About six months after the Envision infrastructure project sustainability rating tool launched in 2012, Superstorm Sandy generated $68.7 billion in damage. Six years and several storms later, the latest version of Envision, just released by Washington, D.C.-based nonprofit Institute for Sustainable Infrastructure, includes new emphasis on resilience and economics in its rating process.

“Resilience has really developed,” says Anthony Kane, managing director of ISI, which was founded by three major engineering and public works groups to manage the Envision rating process in collaboration with the Zofnass Program for Sustainable Infrastructure at Harvard University. “We thought it was important to revise and update the resilience credits.” Like previous versions, Envision v3 rates projects on other criteria that include impacts on quality of life, leadership, natural world, resource allocation, climate and risk.
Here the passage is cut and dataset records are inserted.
[DFT-r2SCAN] CaYGa6 in #25: mean Bader charge (Ca) = 1.33 e, mean Bader charge (Y) = 1.56 e, mean Bader charge (Ga) = -0.48 e
[r²SCAN+rVV10] K2SiP2 in Ibam: mean Bader charge (K) = 0.78 e, mean Bader charge (Si) = 1.98 e, mean Bader charge (P) = -1.77 e
[DFT-r2SCAN] Sr2AuSn in #123: mean Bader charge (Sr) = 1.34 e, mean Bader charge (Au) = -1.34 e, mean Bader charge (Sn) = -1.33 e
[DFT-r2SCAN] TaSn in #198: mean Bader charge (Ta) = 0.64 e, mean Bader charge (Sn) = -0.64 e
[DFT-r2SCAN] SrRh6Si3As in P-6m2: mean Bader charge (Sr) = 1.35 e, mean Bader charge (Rh) = -0.52 e, mean Bader charge (Si) = 0.54 e, mean Bader charge (As) = 0.15 e
[DFT-r2SCAN] Sc2Pd4GaAl in P-3m1: mean Bader charge (Sc) = 1.67 e, mean Bader charge (Pd) = -1.31 e, mean Bader charge (Ga) = 0.31 e, mean Bader charge (Al) = 1.60 e
[DFT-r2SCAN] RbPrCr2O8 in #164: mean Bader charge (Rb) = 0.91 e, mean Bader charge (Pr) = 2.36 e, mean Bader charge (Cr) = 2.21 e, mean Bader charge (O) = -0.96 e
[DFT-r2SCAN] YSc2Mg in #123: mean Bader charge (Sc) = 0.24 e, mean Bader charge (Mg) = -0.82 e
[DFT-r2SCAN] Co5ZnGe3 in #193: mean Bader charge (Co) = -0.02 e, mean Bader charge (Zn) = 0.20 e, mean Bader charge (Ge) = -0.03 e
[DFT-r2SCAN] Y2W2C3 in #12: mean Bader charge (Y) = 1.73 e, mean Bader charge (W) = 0.96 e, mean Bader charge (C) = -1.79 e
[r²SCAN+U] PbCrAsO6 in P312: mean Bader charge (Pb) = 1.61 e, mean Bader charge (Cr) = 2.17 e, mean Bader charge (As) = 2.86 e, mean Bader charge (O) = -1.11 e
[r²SCAN+U] CeGaSn2Cl8 in #2: mean Bader charge (Ce) = 2.11 e, mean Bader charge (Ga) = 0.79 e, mean Bader charge (Sn) = 1.36 e, mean Bader charge (Cl) = -0.70 e
[r²SCAN+U] lithium manganate(V) in #31: mean Bader charge (Li) = 0.90 e, mean Bader charge (Mn) = 1.99 e, mean Bader charge (O) = -1.17 e
[DFT-r2SCAN] Na2MgRhO4 in P2/m: mean Bader charge (Na) = 0.86 e, mean Bader charge (Mg) = 1.74 e, mean Bader charge (Rh) = 1.53 e, mean Bader charge (O) = -1.25 e
[r²SCAN+rVV10] Y3AuTe2 in #70: mean Bader charge (Y) = 1.73 e, mean Bader charge (Au) = -2.24 e, mean Bader charge (Te) = -1.47 e
[r²SCAN+rVV10] CaZrSb in #139: mean Bader charge (Ca) = 1.35 e, mean Bader charge (Zr) = 0.59 e, mean Bader charge (Sb) = -1.94 e
[DFT-r2SCAN] Ba4Pt3Ge in #25: mean Bader charge (Ba) = 1.21 e, mean Bader charge (Pt) = -1.34 e, mean Bader charge (Ge) = -0.81 e
[DFT-r2SCAN] CrCoRuGa in #216: mean Bader charge (Cr) = 0.84 e, mean Bader charge (Co) = -0.25 e, mean Bader charge (Ru) = -0.90 e, mean Bader charge (Ga) = 0.31 e
[DFT-r2SCAN] niobium dioxyfluoride in #19: mean Bader charge (Nb) = 2.94 e, mean Bader charge (O) = -1.09 e, mean Bader charge (F) = -0.76 e
[DFT-r2SCAN] KNaGdTaO5 in #129: mean Bader charge (K) = 0.85 e, mean Bader charge (Na) = 0.87 e, mean Bader charge (Gd) = 2.20 e, mean Bader charge (Ta) = 2.83 e, mean Bader charge (O) = -1.35 e
[DFT-r2SCAN] Ta3W in #223: mean Bader charge (Ta) = 0.43 e, mean Bader charge (W) = -1.28 e
[DFT-r2SCAN] Sc6PdTe2 in #189: mean Bader charge (Sc) = 1.19 e, mean Bader charge (Pd) = -3.24 e, mean Bader charge (Te) = -1.95 e
[DFT-r2SCAN] Cr6RuIr5 in #71: mean Bader charge (Cr) = 0.91 e, mean Bader charge (Ru) = -0.50 e, mean Bader charge (Ir) = -0.99 e
[r²SCAN+rVV10] Cu2P8Se3I2 in #57: mean Bader charge (Cu) = 0.36 e, mean Bader charge (P) = 0.09 e, mean Bader charge (Se) = -0.20 e, mean Bader charge (I) = -0.43 e
[r²SCAN+U] Rb2U3NbO12 in #12: mean Bader charge (Rb) = 0.93 e, mean Bader charge (U) = 3.01 e, mean Bader charge (Nb) = 2.93 e, mean Bader charge (O) = -1.15 e
[r²SCAN+rVV10] La4SeBr5 in #12: mean Bader charge (La) = 1.46 e, mean Bader charge (Se) = -1.85 e, mean Bader charge (Br) = -0.80 e
[DFT-r2SCAN] NdIrP in I41md: mean Bader charge (Nd) = 1.70 e, mean Bader charge (Ir) = -1.01 e, mean Bader charge (P) = -0.68 e
[r²SCAN+rVV10] Cs5Br4F in #79: mean Bader charge (Cs) = 0.84 e, mean Bader charge (Br) = -0.83 e, mean Bader charge (F) = -0.89 e
[r²SCAN+rVV10] FrTl3Br8 in #164: mean Bader charge (Fr) = 0.88 e, mean Bader charge (Tl) = 0.98 e, mean Bader charge (Br) = -0.48 e
[DFT-r2SCAN] MgIn2Ge in P4/mmm: mean Bader charge (Mg) = 1.52 e, mean Bader charge (In) = -0.29 e, mean Bader charge (Ge) = -0.94 e
[DFT-r2SCAN] Li2MgSnCl6 in #146: mean Bader charge (Li) = 0.92 e, mean Bader charge (Mg) = 1.75 e, mean Bader charge (Sn) = 1.37 e, mean Bader charge (Cl) = -0.82 e
[r²SCAN+rVV10] CaAl2Te4 in #66: mean Bader charge (Ca) = 1.52 e, mean Bader charge (Al) = 1.99 e, mean Bader charge (Te) = -1.38 e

The latest tool also includes rating criteria for construction—including for safety and waste reduction—as well as for overall energy and water consumption, life-cycle economics, equity and social justice, and sustainable community planning. “Infrastructure is all about impacts to community,” Kane says. Projects now can be verified at or after 95% design completion or at or after 95% construction finish.

V3 was informed by $15 billion worth of new infrastructure projects that have already undergone the program’s third-party verification system. “We have learned a great deal about how Envision is applied to real-world projects,” says John Stanton, ISI president. Kane says ISI also is reviewing future inclusion of infrastructure system operations and maintenance. “The vast majority of infrastructure is existing,” he says.